Economist Alan Blinder at a recent conference at Georgetown University said that the U.S. report card for both “growth” and “sharing income gains” should be marked “needs improvement.” Blinder reminds us that growth is demand-driven in the short run and supply-driven in the long run. This is an important dichotomy to keep in mind, even though government’s short-term counter-cyclical policies normally worsen the fiscal picture unless matched by enlightened supply-side inducements.

Since the U.S. economy will remain below its potential growth rate for many years, the combination of short-run demand stimulus and long-term supply-side policies that aim for a 10-year deficit reduction plan is, in Blinder’s view, our best bet. But the challenge is how to raise growth. Given that the U.S. has averaged 2 percent real growth over the past 100 years, a rise to 2.2 percent on a sustainable basis would be quite an achievement.

The challenge is how to create more growth and ensure greater equality in the sharing of that growth. This latter concern was less troubling in the 1960s and 1970s, when the top 1 percent commanded less than 8 percent of national income, but in 2007, the top tier reached 23.5 percent, according to prominent economists Thomas Piketty and Emmanuel Saez.

On the growth imperative, one can imagine the workforce as being fairly stable, except for immigration, and the capital stock increasing slowly - if at all - due to the net impact of new investment minus depreciation. Most efforts to increase private investment focus on either interest rates or tax incentives, but neither works well in times of uncertainty. In uncertain times, only the government can act, but this uses up precious fiscal space.

In light of these dual objectives of short-term demand management and long-term supply creation, increased infrastructure spending may well be the answer, especially since public spending can draw in complementary private investment spending.
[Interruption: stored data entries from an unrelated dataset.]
Computed values

Formula & Symmetry & System & Method & Remark & Result & experimental value \\
\hline
trigonal AlAgSeS & P3m1, no. 156 & - & r²SCAN & - & calculated lowest direct bandgap 1.534 eV & - \\
tetragonal LaLu$_2$Ga$_2$ & I4/mmm, no. 139 & - & PBEsol+SOC & - & DOS near E$_F$ (about ±0.2 eV) 0.706 states/eV per atom & - \\
trigonal CsK$_2$I$_3$ & P$\bar{3}$m1, no. 164 & - & PBEsol & - & effective mass of electrons 0.33 m0 & - \\
cubic RbTcF$_6$ & Fm$\bar{3}$m, no. 225 & under biaxial strain of +1% in the (110) plane & WC & - & atomic volume 25.4 Å³ per atom & - \\
triclinic CsRbHOCl & P1, no. 1 & - & GAM & - & Θ$_D$ (elastic) 125.3 K & - \\
trigonal CsRb$_2$Cl$_3$ & P$\bar{3}$m1, no. 164 & - & HSE06 & - & calculated lowest direct bandgap 6.168 eV & - \\
orthorhombic HfSn$_3$Zr$_4$C$_2$ & Fmmm, no. 69 & - & r²SCAN & without LO-TO splitting & ω$_{max}$(Γ) 590 1/cm & - \\
monoclinic Rb$_2$NaInI$_4$ & P2/m, no. 10 & - & PET-MAD-S 1.6 (machine-learned potential) & - & G$_{VRH}$ 6.84 GPa; isotropic Young's modulus in the Voigt–Reuss–Hill (VRH) scheme 17.46 GPa; Poisson's ratio (Hill) 0.277; speed of sound (longitudinal, polycrystalline) 2.383 km/s; polycrystalline transverse sound velocity 1.324 km/s; Θ$_D$ (elastic) 124.9 K & - \\
cubic ZrRuNiIn & F$\bar{4}$3m, no. 216 & - & r²SCAN & - & atomic volume 16.2 Å³ per atom & - \\
monoclinic Hg$_6$Se$_4$TeS & Cm, no. 8 & - & N12 & - & enthalpy of mixing ΔH$_{mix}$ from the P3m1 end members Hg$_3$Se$_2$Te and Hg$_3$Se$_2$S 0.844 meV atom⁻¹ & - \\
rhombohedral CaZrO$_3$ (calcium zirconate) & R3c, no. 161 & - & PBEsol & - & lowest zone-center optical phonon frequency (negative if imaginary) 176.4 1/cm; ⟨ε$_∞$⟩ 4.526; directionally averaged long-wavelength refractive index 2.127; refractive index difference n$_e$ − n$_o$ -0.044 & CaZrO3 (orthorhombic perovskite, Pnma): refractive index = 2.06 (at 589 nm, greatest principal value) \\
tetragonal CaLa$_2$Li$_3$ & P4/mmm, no. 123 & - & SevenNet-0 (machine-learned potential) & - & E$_{form}$ 0.11 eV per atom & - \\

According to r²SCAN+D3(BJ), ReWS4 (Cm) (+1.5% (100) biaxial strain) has a volume of 18 Å³ per atom.

At the WC level, Au2O3F (R-3m) shows a formation energy of 0.0 eV per atom.

According to PBE, ZrGeO4 (P21) has a volume of 11 Å³ per atom. In the lab, ZrGeO4 (I41/a) shows a volume of 10.41 Å³/atom (diffraction).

That said, the notion of a National Infrastructure Bank has never gained traction in Congress, even before the mortgage crisis cast a pall on public-led borrowing for private sector projects. Increasing investment, however, can have three merits: it can create jobs; it can improve efficiency; and it can improve productivity. High-speed rail investments score better than painting bridges on these criteria.

Other drivers of better productivity rely on educational improvements. The U.S. now lags in educational outcomes, although we still do well in innovations due to the quality of higher education, vibrant competition in most sectors and low barriers to entry and - until recently - flush markets for venture capital. With services dominating GDP, a more capable work force combined with smart IT can improve productivity. Long-term budget management rests with the restoration of growth and a better revenue path along with reductions in mandatory expenditures, largely in health care.
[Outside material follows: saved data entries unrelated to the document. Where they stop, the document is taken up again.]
[r2SCAN+rVV10] BSe [P63mc, #186]: computed least direct gap = 2.98 eV
[r²SCAN] NaF [P63/mmc], (20-21) surface: surface energy = 0.6 J/m²
[r²SCAN] Tl2Cu9Se6 [P21/m, #11]: density = 7.16 g/cm³, energy above competing phases = 13 meV/atom, cohesive energy = 3.43 eV/atom, states at Fermi level = 0.35 per eV per atom
[r²SCAN] β-CaB4O7: density = 3.35 g/cm³, energy above competing phases = 6 meV/atom, cohesive energy = 6.69 eV/atom
[HSE06] CdCo2O4 [Fd-3m, #227]: computed band gap = 3.7 eV
[r2SCAN+rVV10] Sr2CuO2I [Pmmn]: net magnetic moment = 0.0 μB per atom
[HSE06] Tl5Se2Br [I4/mcm, #140]: computed least direct gap = 0.52 eV
[r²SCAN] Pr4Zn2P2O5 [P63mc, #186]: volume = 17 Å³ per atom
[HSE06] Li3GaO3 [C2221, #20]: computed band gap = 5.4 eV
[r2SCAN+rVV10] Cu4HfTe4 [P-43m, #215]: density = 7.15 g/cm³, energy above competing phases = 73 meV/atom, cohesive energy = 4.00 eV/atom
[r2SCAN+rVV10, harmonic] AcSBr [R-3m, #166]: lowest optical phonon at Γ (negative if imaginary) by r2SCAN = 56 cm⁻¹, highest phonon at Γ without the LO shift by r2SCAN = 243 cm⁻¹, lowest phonon among the waves that double the cell (negative if imaginary) by r2SCAN = 34 cm⁻¹, most imaginary phonon (negative, or 0 if there is none) by r2SCAN = 0 cm⁻¹, top of the phonon spectrum by r2SCAN = 283 cm⁻¹, mean phonon frequency by r2SCAN = 134 cm⁻¹
[HSE06] BiGaS3 [Ama2, #40]: computed band gap = 2.4 eV
[r²SCAN] NaAlC [P4/nmm, #129]: density = 2.60 g/cm³, energy above competing phases = 186 meV/atom, cohesive energy = 4.04 eV/atom
[r2SCAN+rVV10] Ba2TeI3 [P-1, #2]: net magnetic moment = 0.0 μB per atom
[r2SCAN+D4] half-Heusler HfIrSb [F-43m]: formation energy = -1.0 eV per atom
[r²SCAN] BaAlGe [P-6m2, #187]: density = 4.61 g/cm³, energy above competing phases = -22 meV/atom, cohesive energy = 3.74 eV/atom, states at Fermi level = 0.46 per eV per atom
[VASP (RPBE)] Rh3Ag overlayer on Rh(111) (+2% strain, 150 °C): d-band centre = -1.54 eV, lowest exchange energy with the second layer = 0.76 eV, CO adsorption energy = -1.73 eV, C-O stretch of atop CO = 2018 cm⁻¹
[VASP (PBEsol)] Al-doped 4H-SiC (N_Al = 10^19.5 cm⁻³, T_growth = 1800 °C, anion share = 0.8): log10 of the holes per cm³ = 18.75, log10 of the compensating charge per cm³ = 14.53, supersaturation = -0.656 eV
[r²SCAN] Tl2Sn3O7 [P-1, #2]: computed band gap = 2.3 eV
[r²SCAN] Tb3NS3 [Pnma, #62] (remark: 4f moments left out): net magnetic moment = 0.0 μB per atom
[r2SCAN+rVV10] (110) LaPt surface [Pm-3m, #221]: work function = 2.7 eV
[r²SCAN] ErYRh2 [Fm-3m, #225]: density = 9.82 g/cm³, energy above competing phases = 1 meV/atom, states at Fermi level = 0.39 per eV per atom
[PBEsol] Na6CdS4 [P63mc, #186]: volume = 23 Å³ per atom
[r²SCAN] Zr3N4 [P21/m, #11]: net magnetic moment = 0.0 μB per atom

But where to begin is the question. Stimulating more economic growth may well be the easiest path, preferable in the near term at least to fixing the tax code. While reducing loopholes and privileges would help long-term fiscal sustainability and improve resources allocation, it would reduce aggregate demand in the short term and propel lobbying to a new level of frenzy. Reducing health care expenditures, also highly desirable, is complicated and difficult to do in times of high unemployment and uncertainty.
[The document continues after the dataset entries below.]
First-principles data

## monoclinic KRbCd2Rh2Cl12 (#5)
r2SCAN meta-GGA results
theoretical density: 3.144 g cm⁻³
average nearest-neighbor distance ⟨d_NN⟩: 2.476 Å
a: 15.52 Å
b lattice parameter: 11.28 Å
c: 6.514 Å
cell angle beta (conventional cell): 114.7 deg

## tetragonal TaMoRh2 (#123), pressure: 7.5 GPa
DFT (PBEsol) results
mean density of states in a window of roughly ±0.4 eV centred on E_F: 0.685 states/eV per atom

## rhombohedral Y3ScO6 (#148), biaxially strained by +2.25% in the (10-10) plane
HSE06 hybrid DFT results
atomic volume: 14.4 Å3/atom

## tetragonal Sc6AlN7 (#139), pressure: 3 GPa
DFT (PBEsol) results
atomic volume: 10.7 Å3/atom

## tetragonal AgAuGa2Se4 (#82), uniaxial [100] strain of +1.5%
HSE06 hybrid DFT results
c: 11.10 Å
theoretical density: 6.341 g cm⁻³
average nearest-neighbor distance ⟨d_NN⟩: 2.482 Å
shortest Ag nearest-neighbour distance: 2.655 Å
distance from Ag to its farthest first-shell neighbor: 2.656 Å
mean transverse normal strain: -0.598 %

## Ti2CSb (P63/mmc)
DFT (PBEsol) results
mean density of states in a window of roughly ±0.2 eV centred on E_F: 0.666 states/eV per atom
VRH shear modulus G: 62.94 GPa
modulus of elasticity (Hill average): 165.8 GPa
elastic modulus C11: 217.9 GPa
elastic modulus C12: 152.0 GPa
elastic modulus C13: 92.77 GPa

## Mg3LuTi2N3O3 (C2/m)
r2SCAN meta-GGA results
average Ti-site bond length (6 nearest neighbors): 2.148 Å

## monoclinic SnGe2S4Te2 (#8)
r2SCAN+rVV10 results
atomic volume: 23.7 Å3/atom

## tetragonal WGe2 (#139), biaxially strained by +1.2% in the (001) plane
HSE06 hybrid DFT results
calculated VBM–CBM gap: 0.00 eV

## tetragonal Sc3AuIn2 (#123)
DFT (PBEsol) results
mean density of states in a window of roughly ±0.2 eV centred on E_F: 0.918 states/eV per atom

## orthorhombic Nb5In3 (#65)
DFT (PBEsol) results
Debye temperature Θ_D from the average sound velocity: 320.8 K

## orthorhombic Pt3AgCu2Al2 (#47)
EAM (force field) results
remark: doubtful: it relaxed to a cell whose proportions differ from the given one's by over 8%
VRH shear modulus G: 58.28 GPa
modulus of elasticity (Hill average): 157.6 GPa
VRH Poisson's ratio: 0.352
longitudinal sound velocity v_l (polycrystalline): 4.484 km s⁻¹
speed of sound (shear waves, polycrystal): 2.140 km s⁻¹
Debye temperature Θ_D from the average sound velocity: 295.5 K

## orthorhombic V2Pt3 (#71), (100) in-plane biaxial strain of +3%, no out-of-plane cell relaxation
OFR2 results
calculated VBM–CBM gap: 0.00 eV

## orthorhombic Mo3SiC (#63)
optB88-vdW results
remark: doubtful: it includes the strain energy of another functional's geometry
formation energy: -0.17 eV atom⁻¹

## tetragonal PbNbNO2 (#123), pressure: 3 GPa
HSE06 hybrid DFT results
calculated VBM–CBM gap: 0.52 eV

## orthorhombic Ca2Mg2SiGe (#31)
HSE06 hybrid DFT results
atomic volume: 23.0 Å3/atom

So where do we come out? We know that there are basic tradeoffs between the short- and long-run. Unfortunately, the lack of long-term supply-side solutions on infrastructure, educational attainment and budget sustainability reduces the impact of demand management efforts. Even non-Ricardians are rational and want to see a viable fiscal path. And while Congress dithers with debt limits and sequestration, issues that don’t solve the short-term problem of low growth, the long-term problem of low growth continues to go unattended.

*The author is a professor of international business at George Washington University and the managing director of the Growth Dialogue.